One of many things which fascinate me, as a bibliophile, is the space where a book ought to be. If you’re a classicist you will have spotted some of these conspicuous spaces: at the end of Tacitus’ Annals where the second half of Book 16 ought to be, perhaps, or the missing books of Livy’s history which reputedly led Augustus to describe him as a Pompeian. These gaps are not completely empty, because the books have left impressions behind, in summaries and comments and quotations by later writers. Using other sources we can deduce the size of the gap, and see a ghost of its original occupant.
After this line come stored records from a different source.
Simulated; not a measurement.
{"series": "Adatoms on one layer of pseudomorphic Ag on W(110)", "what_changes": "the adatom", "about": "These values are gathered from the members' own records, and the series may have further members that aren't given here. A pair of members is compared in the methods that have both. The methods disagree on it if two put it in opposite orders, each by more than any stated margin, and it's otherwise too close to tell if one is within that margin. Signs are counted likewise. A percentage is null where the mean size is within the margin. Agreement between methods doesn't show that they're right.", "quantities": [{"quantity": "barrier for hopping, in the easiest direction, in eV", "methods_and_checks": ["Plane-wave PAW in the DFT code. Sites and paths were searched on a learned potential that was corrected to each member's first method, and were converged in every semilocal one, while any hybrid's values are single points. A barrier for hopping is the highest saddle on the lowest route that was found from the adatom's lowest site to a copy of it, less that site's energy. On flat faces, mostly of metals, r²SCAN+rVV10's barriers have a median error of 28% against 84 measurements, which misses our mark of 20%. No strained, capped, alloyed or partly covered metal was among them."], "members": [{"member": "Cu", "note": "Its own record lists a doubt.", "r²SCAN+rVV10": 0.299, "PBEsol": 0.322, "RPBE": 0.25}, {"member": "Mo", "note": "Its own record lists a doubt.", "r²SCAN+rVV10": 0.187, "PBEsol": 0.266, "RPBE": 0.169}, {"member": "Ru", "note": "Its own record lists a doubt.", "r²SCAN+rVV10": 0.279, "PBEsol": 0.379, "RPBE": 0.231}, {"member": "Ag", "note": "Its own record lists a doubt.", "r²SCAN+rVV10": 0.235, "PBEsol": 0.25, "RPBE": 0.163}, {"member": "W", "note": "Its own record lists a doubt.", "r²SCAN+rVV10": 0.296, "PBEsol": 0.403, "RPBE": 0.257}], "agreement": {"margin": 0.02, "all methods": {"on_each_member's_sign": {"agree": 5, "disagree": 0}, "on_each_pair's_order": {"agree": 6, "disagree": 0, "too_close_to_tell": 4}}, "PBEsol against r²SCAN+rVV10": {"on_each_member's_sign": {"agree": 5, "disagree": 0}, "on_each_pair's_order": {"agree": 6, "disagree": 0, "too_close_to_tell": 4}, "mean_difference": 0.0648, "mean_absolute_difference_as_percent_of_the_mean_size": 25.0, "mean_absolute_difference_in_changes_between_members_as_percent_of_their_mean_size": 91.6}, "RPBE against r²SCAN+rVV10": {"on_each_member's_sign": {"agree": 5, "disagree": 0}, "on_each_pair's_order": {"agree": 6, "disagree": 0, "too_close_to_tell": 4}, "mean_difference": -0.0452, "mean_absolute_difference_as_percent_of_the_mean_size": 17.4, "mean_absolute_difference_in_changes_between_members_as_percent_of_their_mean_size": 41.4}}}, {"quantity": "barrier for exchange with a surface atom, in eV", "methods_and_checks": ["Plane-wave PAW in the DFT code. Sites and paths were searched on a learned potential that was corrected to each member's first method, and were converged in every semilocal one, while any hybrid's values are single points. In an exchange the adatom takes a surface atom's place, and that atom becomes the adatom. On flat faces, mostly of metals, r²SCAN+rVV10's barriers have a median error of 28% against 84 measurements, which misses our mark of 20%. No strained, capped, alloyed or partly covered metal was among them."], "members": [{"member": "Cu", "note": "Its own record lists a doubt.", "r²SCAN+rVV10": 0.829, "PBEsol": 0.925, "RPBE": 0.51}, {"member": "Ru", "note": "Its own record lists a doubt.", "r²SCAN+rVV10": 0.793, "PBEsol": 0.837, "RPBE": 0.44}, {"member": "W", "note": "Its own record lists a doubt.", "r²SCAN+rVV10": 0.701, "PBEsol": 0.728, "RPBE": 0.382}], "agreement": {"margin": 0.02, "all methods": {"on_each_member's_sign": {"agree": 3, "disagree": 0}, "on_each_pair's_order": {"agree": 3, "disagree": 0}}, "PBEsol against r²SCAN+rVV10": {"on_each_member's_sign": {"agree": 3, "disagree": 0}, "on_each_pair's_order": {"agree": 3, "disagree": 0}, "mean_difference": 0.0557, "mean_absolute_difference_as_percent_of_the_mean_size": 7.2, "mean_absolute_difference_in_changes_between_members_as_percent_of_their_mean_size": 53.9}, "RPBE against r²SCAN+rVV10": {"on_each_member's_sign": {"agree": 3, "disagree": 0}, "on_each_pair's_order": {"agree": 3, "disagree": 0}, "mean_difference": -0.33, "mean_absolute_difference_as_percent_of_the_mean_size": 42.7, "mean_absolute_difference_in_changes_between_members_as_percent_of_their_mean_size": 26.6}}}, {"quantity": "adsorption energy, in eV", "methods_and_checks": ["Plane-wave PAW in the DFT code. Sites and paths were searched on a learned potential that was corrected to each member's first method, and were converged in every semilocal one, while any hybrid's values are single points. An adsorption energy is from the clean slab and the free atom, and is negative where the atom binds. Against 26 measured adsorption energies of metal atoms, nearly all on metals, r²SCAN+rVV10's median error is 26% (0.53 eV; always guessing the measured median gives 15%), and it binds too strongly in 21. That misses our mark of 10%."], "members": [{"member": "Cu", "note": "Its own record lists a doubt.", "r²SCAN+rVV10": -3.138, "PBEsol": -3.074, "RPBE": -2.233}, {"member": "Mo", "note": "Its own record lists a doubt.", "r²SCAN+rVV10": -2.304, "PBEsol": -2.632, "RPBE": -1.745}, {"member": "Ru", "note": "Its own record lists a doubt.", "r²SCAN+rVV10": -3.213, "PBEsol": -3.734, "RPBE": -2.46}, {"member": "Ag", "note": "Its own record lists a doubt.", "r²SCAN+rVV10": -2.722, "PBEsol": -2.598, "RPBE": -1.771}, {"member": "W", "note": "Its own record lists a doubt.", "r²SCAN+rVV10": -2.932, "PBEsol": -3.408, "RPBE": -2.333}], "agreement": {"margin": 0.02, "all methods": {"on_each_member's_sign": {"agree": 5, "disagree": 0}, "on_each_pair's_order": {"agree": 8, "disagree": 2}}, "PBEsol against r²SCAN+rVV10": {"on_each_member's_sign": {"agree": 5, "disagree": 0}, "on_each_pair's_order": {"agree": 8, "disagree": 2}, "mean_difference": -0.227, "mean_absolute_difference_as_percent_of_the_mean_size": 10.6, "mean_absolute_difference_in_changes_between_members_as_percent_of_their_mean_size": 81.9}, "RPBE against r²SCAN+rVV10": {"on_each_member's_sign": {"agree": 5, "disagree": 0}, "on_each_pair's_order": {"agree": 9, "disagree": 1}, "mean_difference": 0.753, "mean_absolute_difference_as_percent_of_the_mean_size": 26.3, "mean_absolute_difference_in_changes_between_members_as_percent_of_their_mean_size": 48.8}}}]}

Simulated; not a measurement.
{"material": "Pm-3m SrTiO₃(100) on Fm-3m Al(100)", "what": "A dielectric film's permittivity, and the inverse capacitance of its ideal interface, calculated in r²SCAN+rVV10", "check_against_measurements": "The interface capacitance from this method failed its check against measurements, so it is only an ideal, abrupt interface's and shouldn't be taken for a real device's. On six measured capacitors it did worse than guessing, being about 60 m²/F too low for two of amorphous Al₂O₃, for which sapphire stood in, and from 7 too low to 9 too high for the others. The permittivities were far better than guessing, but also missed the bars that were set beforehand: the static one through a few crystals with soft modes, and the electronic one narrowly.", "cell": {"method": "Both lattices are from r²SCAN+rVV10 in VASP, and the electrode is strained to fit the film. This is the pair's smallest fit, whose faces needn't be those that would grow. The learned potential PET-MAD, with D3's dispersion, relaxed 32 placings and chose the endings and how the two lie. r²SCAN+rVV10 in our DFT code then relaxed the stack to 0.01 eV/Å, within any symmetry that it nearly had, and with the electrode's last 3 Å held where that potential left it. The DFT runs have no spin. It wasn't searched for unstable modes, and nothing tests whether the two would react.", "film": {"bulk_lattice_lengths_A": [3.902, 3.902, 3.902], "atoms": 30, "thickness_between_outer_atoms_A": 21.6, "plane_at_the_interface_before_relaxing": "1 Ti and 2 O"}, "electrode": {"bulk_lattice_lengths_A": [3.978, 3.978, 3.978], "atoms": 10, "thickness_between_outer_atoms_A": 8.2, "plane_at_the_interface_before_relaxing": "2 Al", "strain_in_the_plane": "−1.9% and −1.9%"}, "shortest_distance_across": "1.92 Å, from the electrode's Al to the film's O"}, "with_frozen_ions": {"method": "r²SCAN+rVV10, with electrons and then holes drawn in by a charged sheet over the film. The ions are frozen.", "program": "our DFT code", "no_value": "The gate changed the filling of the film's own levels by more than our limit, which is 2% of the added carriers, with both electrons and holes. That says nothing of a real stack's leakage, since this functional's gaps are too narrow and the levels may belong to the film's cut faces."}, "bulk_crystal": {"method": "The dielectric response of the film's bulk crystal in r²SCAN+rVV10, along the film's normal, at 0 K and in a fixed cell", "program": "our DFT code", "known_error": "Against measurements, the electronic value was 5% too high on average (41 crystals). The static one was a median of 5% off (43), but up to 60% too high where a mode is soft, and over three times too high in rutile.", "why_null": "The crystal has an unstable mode at 0 K, and so no static permittivity.", "pressure_at_this_lattice_GPa": -0.8, "static_permittivity": null, "electronic_permittivity": 5.65}, "structure": {"about": "As relaxed above. The first 30 atoms are the film's.", "cell_in_the_plane_A": [[3.902, 0.0], [0.0, 3.902]], "symbols": "Sr O Ti O O Sr O Ti O O Sr O Ti O O Sr O Ti O O Sr O Ti O O Sr O Ti O O Al Al Al Al Al Al Al Al Al Al", "positions_A": "0.00 0.00 37.50; 1.96 1.95 37.72; 1.96 1.95 35.82; 3.91 1.95 35.76; 1.96 3.90 35.76; 0.00 0.00 33.77; 1.96 1.95 33.80; 1.96 1.95 31.89; 0.00 1.95 31.85; 1.96 0.00 31.85; 0.00 0.00 29.92; 1.96 1.95 29.89; 1.96 1.95 27.99; 0.00 1.95 27.94; 1.96 0.00 27.94; 0.00 0.00 26.04; 1.96 1.95 25.99; 1.96 1.95 24.09; 0.00 1.95 24.03; 1.96 0.00 24.03; 0.00 0.00 22.15; 1.96 1.95 22.08; 1.96 1.95 20.20; 0.00 1.95 20.10; 1.96 3.90 20.10; 0.00 0.00 18.27; 1.96 1.95 18.15; 1.96 1.95 16.29; 0.00 1.95 16.15; 1.96 0.00 16.15; 0.00 1.95 6.00; 0.00 0.00 8.06; 0.00 1.95 10.12; 0.00 0.00 12.24; 0.00 1.95 14.22; 1.96 0.00 6.00; 1.96 1.95 8.06; 1.96 0.00 10.12; 1.96 1.95 12.14; 1.96 0.00 14.22"}, "run_times": ["structure search with the learned potential PET-MAD and D3 (40 atoms): 104 s on 16 vCPUs (Intel Xeon).", "r²SCAN+rVV10 relaxation of the stack in our DFT code (40 atoms): 39 s on 16 vCPUs (AMD EPYC).", "r²SCAN+rVV10 gating of the stack in our DFT code, with no result, 2 runs: 48 to 67 s each on 16 vCPUs (AMD EPYC).", "r²SCAN+rVV10 dielectric response of the bulk crystal in our DFT code (5 atoms): 20 s on 16 vCPUs (AMD EPYC)."]}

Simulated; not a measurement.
{"formula": "C16H14OS", "space_group": "Pc", "property": "refractive index and optical absorption", "method": {"name": "r²SCAN+rVV10 by independent particles, moved to HSE06's gap, without excitons, local fields, phonons or spin–orbit coupling", "program": "dft", "known_error": "In our tests on three crystals of molecules or rare-gas atoms the refractive index was 6 to 9% too high, partly because their relaxed cells are denser than the measured ones."}, "notes": ["Local fields, which are strong in a molecule or a molecular ion, would lower the index most along its bonds, and can halve the birefringence, though they hardly changed a carbonate's.", "The onsets rest on HSE06's gap, which is too narrow in such crystals, and leave out excitons, which lower a real edge and so take back much of that error, or reverse it. In our two tests, that gap lay 0.3 and 0.4 eV above the measured edge of absorption.", "Coordinates of k are in the reciprocal axes of the conventional cell.", "The remaining notes are on the crystal's structure and ground state.", "In a crystal of molecules, the gap in r²SCAN+rVV10 was typically 35 to 45% narrower than by G₀W₀ in our tests."], "values": {"refractive_index_at_long_wavelengths": 1.84, "electronic_permittivity": 3.39, "refractive_index_at_589_nm": 1.9, "refractive_index_at_589_nm_by_polarisation": {"at 3° from c": 1.7, "along b": 1.88, "nearly perpendicular to the bc plane": 2.1}, "birefringence_at_long_wavelengths": 0.34, "birefringence_at_589_nm": 0.391, "abbe_number": 19, "onset_of_direct_absorption_at_1_per_μm_eV": 4.29, "onset_above_band_gap_eV": 0.02, "onset_of_direct_absorption_at_10_per_μm_eV": 4.33, "direct_absorption_at_589_nm_per_μm": 0, "efficiency_of_an_ideal_solar_cell_0.5_μm_thick_by_direct_absorption_percent": 0.0}, "structure": {"cell": {"a": 7.876, "b": 10.598, "c": 7.823, "beta": 111.31}, "sites": [["C", "2a", 0, 0.0202, 0], ["C", "2a", 0.05, 0.3766, 0.6066], ["C", "2a", 0.0631, 0.2544, 0.1853], ["C", "2a", 0.1766, 0.0665, 0.0853], ["C", "2a", 0.2107, 0.1827, 0.1805], ["C", "2a", 0.3399, 0.3294, 0.8329], ["C", "2a", 0.4011, 0.2131, 0.2578], ["C", "2a", 0.4672, 0.3316, 0.3667], ["C", "2a", 0.5043, 0.1231, 0.2184], ["C", "2a", 0.6705, 0.347, 0.4486], ["C", "2a", 0.7593, 0.4402, 0.386], ["C", "2a", 0.776, 0.2698, 0.5918], ["C", "2a", 0.8566, 0.0925, 0.0092], ["C", "2a", 0.8879, 0.2094, 0.0993], ["C", "2a", 0.9464, 0.4557, 0.4647], ["C", "2a", 0.9645, 0.2828, 0.6712], ["H", "2a", 0.0408, 0.2206, 0.7822], ["H", "2a", 0.0863, 0.3449, 0.2542], ["H", "2a", 0.3338, 0.2278, 0.8065], ["H", "2a", 0.2946, 0.3487, 0.9468], ["H", "2a", 0.4062, 0.4126, 0.2787], ["H", "2a", 0.4099, 0.3341, 0.4755], ["H", "2a", 0.4795, 0.3622, 0.8679], ["H", "2a", 0.6508, 0.1222, 0.2589], ["H", "2a", 0.6816, 0.5021, 0.2742], ["H", "2a", 0.7105, 0.1971, 0.644], ["H", "2a", 0.7178, 0.0586, 0.9448], ["H", "2a", 0.7738, 0.2656, 0.102], ["H", "2a", 0.9762, 0.0694, 0.4283], ["H", "2a", 1.0138, 0.4706, 0.9172], ["O", "2a", 0.2332, 0.3983, 0.6737], ["S", "2a", 0.3787, -0.001, 0.0897]], "relaxed_in": "r²SCAN+rVV10", "starting_structure": "a measured one from the Crystallography Open Database"}, "ground_state": {"method": "r²SCAN+rVV10", "program": "dft", "energy_above_hull_meV_per_atom": 166, "magnetic_order": "none"}, "notes_on_the_results": {"notes": ["Every transition is moved up by 0.72 eV, which makes the least direct gap 4.29 eV, as in HSE06. The band gap in HSE06 is 4.27 eV, and without phonons nothing is absorbed between the two.", "The transition across r²SCAN+rVV10's least direct gap, at the zone-boundary point k = (0.5, 0.5, 0), is weak: its Kane energy 2|p|²/m is 0.51 eV, as a mean over polarisations. That is summed over the 2 transitions within about 0.03 eV of the lowest. The first transition at that point whose mean Kane energy is 1 eV or more lies 0.23 eV higher. But absorption is strong just above that gap, so the transition across the least direct gap doesn't describe the edge.", "The polarisations' onsets lie close together: their spread, from where one reaches 1 per μm to where all do, is 0.08 eV.", "Up to 11 eV, the mean ε₂, smoothed by 0.1 eV, has 7 peaks, of which the lowest in energy and the most prominent are 3.2 at 4.5 eV, 5.6 at 5.1 eV, 4.8 at 5.6 eV and 1.8 at 8.0 eV.", "The remaining notes are on the crystal's structure and ground state.", "Its volume ends 7% smaller than in the measured structure from which it began. The calculation leaves out thermal and zero-point expansion."]}, "run_times": {"this_property": ["HSE06 single point with band energies (64 atoms, 12 k-points, bands at 8 k-points): 31 s on 32 vCPUs (Intel Xeon).", "r²SCAN+rVV10 single point with independent-particle optics (64 atoms, 32 k-points, 240 bands, k·p interpolation between the k-points): 63 s on 16 vCPUs (AMD EPYC).", "r²SCAN+rVV10 single point with independent-particle optics (64 atoms, 32 k-points, 1 k-point for the optics, 95 empty bands): 50 s on 16 vCPUs (AMD EPYC).", "Together these used 47 vCPU-minutes."]}}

But what of the books which haven’t left a shadow behind? If there existed, somewhere, a library of all the great works which have been lost, what would it have on its shelves?
Let me take you, then, on a tour of my very own Impossible Library, containing all of the books that I wish I could see. In it I’ve included books which once existed and books which were rumoured to have existed, and some books that never were. It’s likely that none of these books will ever be found – but who knows…?
My Impossible Library starts with the Sibylline books, the Libri Fatales: all nine volumes, of course, including the six which were burned by the Sibyl when Tarquinius Superbus refused to buy them. The remaining three were so powerful that they were kept under constant guard by ten men, lest they change the world. Naturally they deserve a place in my bookcase.
Also in my library is the full text of all the works attributed to Homer, among them the comic Margites, about a man who ‘knew many things, but he knew them badly’, as well as the five books of the Nostoi, the sequel to the Iliad.
I have Ovid’s only play, Medea, and Augustus’ memoirs, De Vita Sua. I have all of Caesar’s works, and Suetonius’ lost massive history of Rome. I have the early Roman playwrights and annalists, from Ennius to Pictor, and the missing works of the Greek lyric poets. And of course my bookshelves hold the lost bits of Tacitus’ Annals.
Sadly my Impossible Library only exists in my imagination, and in a painting on the wall of my real library. But it’s a reminder that all the works we study, and all the evidence we use, give only a fragment of the full picture. My library may be impossible, but it’s also important, as a reminder of how much we don’t know.